The milkman never argues;
he works alone and no one speaks to him;
the city is asleep when he is on the job;
he puts a bottle on six hundred porches and calls it a day's work;
he climbs two hundred wooden stairways;
two horses are company for him;
he never argues.
The rolling-mill men and the sheet-steel men are brothers of cinders;
they empty cinders out of their shoes after the day's work;
they ask their wives to fix burnt holes in the knees of their trousers;
their necks and ears are covered with a smut;
they scour their necks and ears;
they are brothers of cinders.
His city-of-the-big-shoulders poetry seems worn from schoolroom overuse, but Sandburg's labor-union leanings came from experience: a restless vagabond, Sandburg ended formal schooling and his job as morning milk deliverer at age 13 to take other hands-on jobs, including bootblack, newsboy, hod carrier, kitchen drudge, potter’s and painter’s assistant, iceman, and porter at Galesburg’s Union Hotel barbershop. For four months in 1897, he traveled the railroads and washed dishes at various hotels.

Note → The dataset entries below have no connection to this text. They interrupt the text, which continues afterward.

Values estimated by a neural network for known or invented materials (not simulated directly):

ML-r2SCAN+rVV10 with HSE06 band edges run on Pb (111)–Hf-terminated orthorhombic perovskite-type SrHfO3 (101) interface finished: electron barrier = 2.6 eV
ML-r2SCAN+rVV10 with HSE06 band edges run on CuPd (110)–fluorite-type ThO2 (111) interface finished: electron barrier = 2.9 eV
ML-r2SCAN+rVV10 with HSE06 band edges run on Cu(111) on LaScO3(001) (orthorhombic perovskite structure) finished: electron barrier = 2.5 eV
ML-r2SCAN+rVV10 with HSE06 band edges run on Pd (001)–HfO2 (−111) (baddeleyite type) interface finished: electron barrier = 2.6 eV
ML-r2SCAN+rVV10 with HSE06 band edges run on Ta(110) on MgTiO3(0001) (ilmenite structure) finished: electron barrier = 0.4 eV
ML-r2SCAN+rVV10 with HSE06 band edges run on Ta(110) on In2O3(01−12) (corundum structure) finished: electron barrier = -0.7 eV
ML-r2SCAN+rVV10 with HSE06 band edges run on Ag (111)–rutile-type SnO2 (110) interface finished: electron barrier = -0.3 eV
ML-r2SCAN+rVV10 with HSE06 band edges run on Fe (110)–rock salt-type BaO (001) interface finished: electron barrier = 0.7 eV
ML-r2SCAN+rVV10 with HSE06 band edges run on TiN (001)–HfO2 (210) (polar orthorhombic hafnia type) interface finished: electron barrier = 1.8 eV
ML-r2SCAN+rVV10 with HSE06 band edges run on AgMg (110)–scheelite-type PbWO4 (001) interface finished: electron barrier = 0.9 eV
ML-r2SCAN+rVV10 with HSE06 band edges run on Mo (110)–BaO-terminated cubic perovskite-type BaZrO3 (001) interface finished: electron barrier = 1.0 eV
ML-r2SCAN+rVV10 with HSE06 band edges run on Cu(111) on Li2O(111) (antifluorite structure) finished: electron barrier = 5.1 eV
ML-r2SCAN+rVV10 with HSE06 band edges run on Al3Sc (111)–orthorhombic perovskite-type YAlO3 (100) interface finished: electron barrier = 2.8 eV
ML-r2SCAN+rVV10 with HSE06 band edges run on Fe (110)–K2NiF4-type Sr2TiO4 (001) interface finished: electron barrier = 0.0 eV
ML-r2SCAN+rVV10 with HSE06 band edges run on Pb (111)–ilmenite-type ZnTiO3 (0001) interface finished: electron barrier = 1.8 eV
ML-r2SCAN+rVV10 with HSE06 band edges run on Os(0001) on Si2N2O(010) (sinoite structure) finished: electron barrier = 4.3 eV
ML-r2SCAN+rVV10 with HSE06 band edges run on Ag (001)–bixbyite-type Sc2O3 (110) interface finished: electron barrier = 2.4 eV
ML-r2SCAN+rVV10 with HSE06 band edges run on Zn (0001)–Al2O3 (01−12) (corundum type) interface finished: electron barrier = 3.7 eV
ML-r2SCAN+rVV10 with HSE06 band edges run on Sb (0001)–rhombohedral trifluoride-type AlF3 (11−20) interface finished: electron barrier = 1.6 eV
ML-r2SCAN+rVV10 with HSE06 band edges run on Rh (111)–Ca-terminated orthorhombic perovskite-type CaZrO3 (010) interface finished: electron barrier = 2.4 eV
ML-r2SCAN+rVV10 with HSE06 band edges run on Sb (0001)–TiO2-terminated cubic perovskite-type BaTiO3 (001) interface finished: electron barrier = 0.6 eV
ML-r2SCAN+rVV10 with HSE06 band edges run on Os(0001) on ScN(001) (rock salt structure) finished: electron barrier = 0.0 eV
ML-r2SCAN+rVV10 with HSE06 band edges run on CuZn(110) on LiCl(110) (rock salt structure) finished: electron barrier = 4.1 eV
ML-r2SCAN+rVV10 with HSE06 band edges run on AgMg (110)–β-YF3-type YF3 (010) interface finished: electron barrier = 2.8 eV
# Estimates from a network trained on simulations for real and hypothetical materials

[ML-r2SCAN shifted to the HSE06 gap] PdMgTeO6 (P321, #150): predicted absorption onset relative to the band gap = 0.109 eV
Estimates, from a fitted model

# ML-estimated energy gap [eV]; ML-estimated average atomic volume [Å³]; ML-estimated melting temperature T_m [K]; ML-estimated hardness [GPa]
Cu₀.₀₈Pd₀.₉₂Cl, 1.19, 20.0, 730, 1.60
MnPb₂S₄, 1.05, 23.6, 1100, 1.16
Mg₀.₈Mn₀.₂ZnTe₂, 2.48, 30.1, 1200, 1.45
Ca2Mg0.8Zn0.2P2, 2.01, 23.2, 1600, 4.62
ZnIn₂Se₃.₃₈Te₀.₆₂, 1.73, 27.8, 1300, 1.86
Ag₁.₂₅K₀.₇₅MoSe₄, 1.52, 26.9, 870, 1.23
EuCsSnS₄, 1.71, 29.2, 1200, 1.78
Eu0.7Gd2.3BS3O3, 1.81, 16.59, 1700, 5.5
KZnAsO4, 4.90, 15.78, 1200, 3.04
Mg₅Zn₂Cd₁₃S₂₀, 3.05, 23.7, 1500, 1.67
Sm₄Ge₂S₃O₇, 3.19, 15.78, 1800, 6.1
FeNiSe₂, 0.34, 16.92, 1100, 2.22
Sr₃ZnSn₂O₈, 4.05, 13.48, 1900, 7.8
Ag₂Se₀.₃Te₀.₇, 0.09, 22.3, 1100, 0.414
BeBiClO₂, 3.72, 16.44, 1100, 2.95
Sr₁.₆Ba₀.₄MnGe₂S₆O, 3.11, 23.6, 1200, 2.55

MgSi7P2 in I-4m2
functional: ML-r2SCAN
electronic part of the relative permittivity at the r²SCAN level: 11.0

F<sub>5</sub>MnMo in P1
functional: ML-HSE06
high-frequency relative permittivity: 2.36

BaMgO<sub>2</sub> in Pna2<sub>1</sub>
functional: ML-HSE06
high-frequency relative permittivity: 3.23

InMgPTe in Pmn2<sub>1</sub>
functional: ML-r2SCAN
high-frequency relative permittivity: 7.16

BaMo<sub>2</sub>O<sub>14</sub>P<sub>3</sub> in Cc
functional: ML-HSE06
high-frequency relative permittivity: 3.31

F<sub>5</sub>FrSe in Cc
functional: ML-HSE06
high-frequency relative permittivity: 2.18

La<sub>2</sub>O<sub>5</sub>Pt<sub>2</sub> in P4<sub>2</sub>/m
functional: ML-HSE06
high-frequency relative permittivity: 5.73

GeLiO<sub>4</sub>Sb in Pnma
functional: ML-r2SCAN
high-frequency relative permittivity: 3.82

After a brief residency at West Point in 1899, Private Charlie Sandburg fought for eight months in Puerto Rico with the Sixth Regiment of the Illinois Volunteers during the Spanish-American War. With the encouragement of an army comrade, he attended Lombard College for four years but quit before receiving a degree. Sandburg was fortunate in gaining the support of Philip Green Wright, an English professor who printed Sandburg’s first poetry collection, In Reckless Ecstasy (1904), on a basement press. In 1907, he helped organize the Wisconsin Social Democrat Party; he was secretary to Emil Seidel, Milwaukee’s first socialist mayor.
The poet’s massive correspondence linked him to the personalities of his day, including socialist Lincoln Steffens, actor Gary Cooper, Presidents Roosevelt, Kennedy, and Johnson, and editor Harry Golden, Sandburg’s traveling buddy. (Marilyn Monroe and friends were photographed with Sandburg in 1962, above.) His poetic line, subject matter, and working-class folksiness have more than a passing resemblance to that of the later beat movement, but Robert Frost (for one) was repulsed by what he thought was Sandburg’s folksy affectation. Frost once described his contemporary as “the most artificial and studied ruffian the world has had” -- strong words from Frost, the poet-laureate who styled his image as a simple swinger-of-birches himself.